* YOUR INSTRUCTIONS:
Use the excerpt on making podcasting accessible, found below, to answer these questions.
1. Where was the Podcast Expo held?
2. According to the numbered point, what are people intolerant of?
3. What does the writer say geeks wonder about everyone else?

* EXCERPTED TEXT:
---+---

Podcasting Manifesto: Creating Avenues of Access

Matt Foster of CitizenSpin has the best round-up of the Podcast Expo in Ontario, CA this past Friday and Saturday. Earlier I asked if the the expo would touch on any of the issues regarding making podcasting more accessible by the non-geeks and those with less technical savvy. I saw very little reporting of that, but Matt wrote on a talk by Don Katz, CEO if Audible, Inc. The common thread in Katz’ keynote was that podcasting needs to be simple and we need to be cognizant of that.

1) Don’t underestimate how easy podcasting needs to become. It has to be easy to fit into the non-early adopters’ lifestyle – people are intolerant of technological complexity. Future optimisation will come forward and make it simpler – the experience and content needs to become more important than the technology.

Of everything I read, this is probably the most important statement and how surprising that it came from the CEO of Audible! Hopefully, this wasn’t lost on the attendees of the conference. Geeks (like me) prefer to live in our world, on our terms, wondering why everyone else isn’t “up-to-speed.” We have little patience or desire to really think hard about the processes we’re creating and the messages we’re sending about what podcasting is, how to create one or even how to find one and listen to it. There’s so much work to be done in this area.

---+---

* GIVEN MATERIAL:
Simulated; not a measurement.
{"formula": "CaSbS2I", "space_group": "C2/m", "property": "spin–orbit splittings at the band edges", "method": {"name": "r²SCAN with spin–orbit coupling", "program": "dft", "known_error": "In our tests on 11 semiconductors with no atom heavier than tellurium, r²SCAN's split-off energies were typically 5% under the measured ones (in Carrier and Wei, arXiv:cond-mat/0403409), while its gaps are usually too narrow, and its spin splittings have had only one test against measurement (Sakano et al., arXiv:1205.3005)."}, "notes": ["The bands, and so the gap, were made self-consistent with spin–orbit coupling, with no atom moved.", "The crystal has an inversion, which with time reversal keeps every level twofold, so no band's spins are split.", "Coordinates of k are in the reciprocal axes of the conventional cell.", "The remaining notes are on the crystal's structure and ground state.", "The gap in r²SCAN+rVV10 is typically 20 to 30% too narrow, by our tests.", "With spin–orbit coupling a gap in r²SCAN+rVV10 is usually too narrow, so it needn't be nearer the real one than the gap without."], "values": {"r²SCAN_gap_without_the_coupling_eV": 1.46, "r²SCAN_gap_with_the_coupling_eV": 1.2, "valence_top_at": "zone-boundary point k = (0, 0, 0.5)", "conduction_bottom_at": "near k = (0.54, 0, 0.04)", "valence_spin_splitting_meV": 0, "valence_spin_splitting_coefficient_α_eV_Å": 0, "conduction_spin_splitting_meV": 0, "conduction_spin_splitting_coefficient_α_eV_Å": 0}, "structure": {"cell": {"a": 13.618, "b": 4.057, "c": 10.27, "beta": 94.11}, "sites": [["Ca", "2a", 0, 0, 0], ["Ca", "2c", 0, 0, 0.5], ["Sb", "4i", 0.293, 0, 0.1758], ["S", "4i", 0.0901, 0, 0.7614], ["S", "4i", 0.3526, 0, 0.9546], ["I", "4i", 0.359, 0, 0.5991]], "relaxed_in": "r²SCAN+rVV10", "starting_structure": "a calculated one, made by putting other elements into a structure from the Materials Project or the Crystallography Open Database and relaxing it with the learned potential PET-OMat"}, "ground_state": {"method": "r²SCAN+rVV10", "program": "dft", "energy_above_hull_meV_per_atom": 25, "magnetic_order": "none"}, "notes_on_the_results": {"notes": ["Without the coupling, neither edge is a threefold level that lies clear of the other bands, so no split-off energy is given."]}, "run_times": {"this_property": ["r²SCAN single point, 2 runs (10 atoms): 10 s (40 k-points) and 18 s (144 k-points) on 4 vCPUs (Intel Xeon).", "r²SCAN single point with band energies (10 atoms, 40 k-points, bands at 79 k-points): 5 s on 16 vCPUs (AMD EPYC).", "r²SCAN single point with band energies, 2 runs (10 atoms, 40 k-points): 10 s (bands at 10 k-points) and 15 s (bands at 27 k-points) on 4 vCPUs (Intel Xeon).", "r²SCAN+SOC single point with band energies (10 atoms, 40 k-points, with a search for the band edges over many further k-points): 17 s on 16 vCPUs (AMD EPYC).", "Together these used 9.4 vCPU-minutes."]}}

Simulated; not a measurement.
{"formula": "Sc4MgRhIr2", "space_group": "R-3m", "property": "orbital make-up of the electronic states", "method": {"name": "r²SCAN, with Löwdin's projections of the states", "program": "our DFT code", "known_error": "In our tests on 61 crystals, our DFT code and VASP agreed within 0.05 eV on a centre and 1 point on a share nine times in ten, but another choice of orbitals often changes a share by 10 to 60% of itself, and typically moves a centre by 0.1 eV, or by 0.3 for an early metal's d and 0.7 for a metal's p."}, "notes": ["Our DFT code projects the states on free atoms' orbitals, made orthogonal by Löwdin's method, and our own script averages over energy, so counts and shares are approximate.", "A shell's centre is the mean energy of the middle 80% of its filled states, over all its element's atoms, and its marks are the means around their 10% and 90% points. Its count includes its share of the bonds, so a formally empty shell has one too.", "Energies are from the Fermi level, and states are counted down to −12 eV, or −17 for Sc 3d. A shell may have gaps between its marks, so its centre is a mean and needn't be a level. Weight in a distant band can pull a mark far out, and the centre too.", "Densities of states are of both spins, and are converged to about 5%, except beside narrow peaks and in dips. Those at the Fermi level are averaged over about 0.1 eV, so beside a steep edge they take in its tail.", "The d shell of Sc is wide enough to take in part of the neighbours' states, so its weight in the filled states and at the Fermi level can be too high.", "These states are calculated without spin–orbit coupling, which would split Ir 5d."], "caution": "Some of these results are doubtful; see the notes after them.", "structure": {"cell": {"a": 4.61, "c": 22.766}, "sites": [["Sc", "6c", 0, 0, 0.129], ["Sc", "6c", 0, 0, 0.38], ["Mg", "3a", 0, 0, 0], ["Rh", "3b", 0, 0, 0.5], ["Ir", "6c", 0, 0, 0.2521]], "relaxed_in": "r²SCAN", "starting_structure": "a calculated one from the Alexandria database"}, "values": {"filled_shells": {"Sc 3d": {"electrons_per_atom": 1.9, "centre_eV": -2.4, "lower_mark_eV": -4.2, "upper_mark_eV": -0.4}, "Rh 4d": {"electrons_per_atom": 8.4, "centre_eV": -2.81, "lower_mark_eV": -4.0, "upper_mark_eV": -1.8}, "Ir 5d": {"electrons_per_atom": 8.1, "centre_eV": -2.92, "lower_mark_eV": -3.9, "upper_mark_eV": -1.9}}, "states_at_the_fermi_level_per_eV_per_atom": 0.31, "mean_states_per_eV_per_atom_in_ranges_from_the_fermi_level": {"−1.5 to 0 eV": 0.41, "−0.3 to 0 eV": 0.39, "0 to 0.3 eV": 0.29, "0 to 1.5 eV": 0.7}, "shares_at_the_fermi_level_percent": {"Sc 3d": 44, "Ir 5d": 8, "Rh 4d": 4, "the rest": 44}, "states_at_the_fermi_level_per_eV_per_atom_of_its_element": {"Sc 3d": 0.28, "Rh 4d": 0.087, "Ir 5d": 0.1}}, "ground_state": {"method": "r²SCAN", "program": "our DFT code", "energy_above_hull_meV_per_atom": 0, "magnetic_order": "none"}, "notes_on_the_results": {"notes": ["Within 1.5 eV of the Fermi level the density of states, per eV and atom and averaged over about 0.1 eV, is highest (1.26) at +1.30 eV. Within 1.5 eV of the Fermi level it is lowest (0.27) at −0.90 eV.", "The rest of the states lies in shells that aren't named, such as most elements' outer s, or in no orbital, as between the atoms. At the Fermi level it is so large that the named shells are a poor description. Most metals' empty p shells aren't projected on, so their neighbours' counts and shares take in part of that weight."]}, "run_times": {"this_property": ["Our DFT code, r²SCAN single point with density of states (8 atoms, 9×9×9 k-mesh, 17×17×17 k-mesh for the density of states): 21 s on 16 vCPUs (AMD EPYC)."]}}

---+---

* RESPONSE BOX:
1. In Ontario, CA.
2. Technological complexity.
3. Why everyone else isn't "up-to-speed."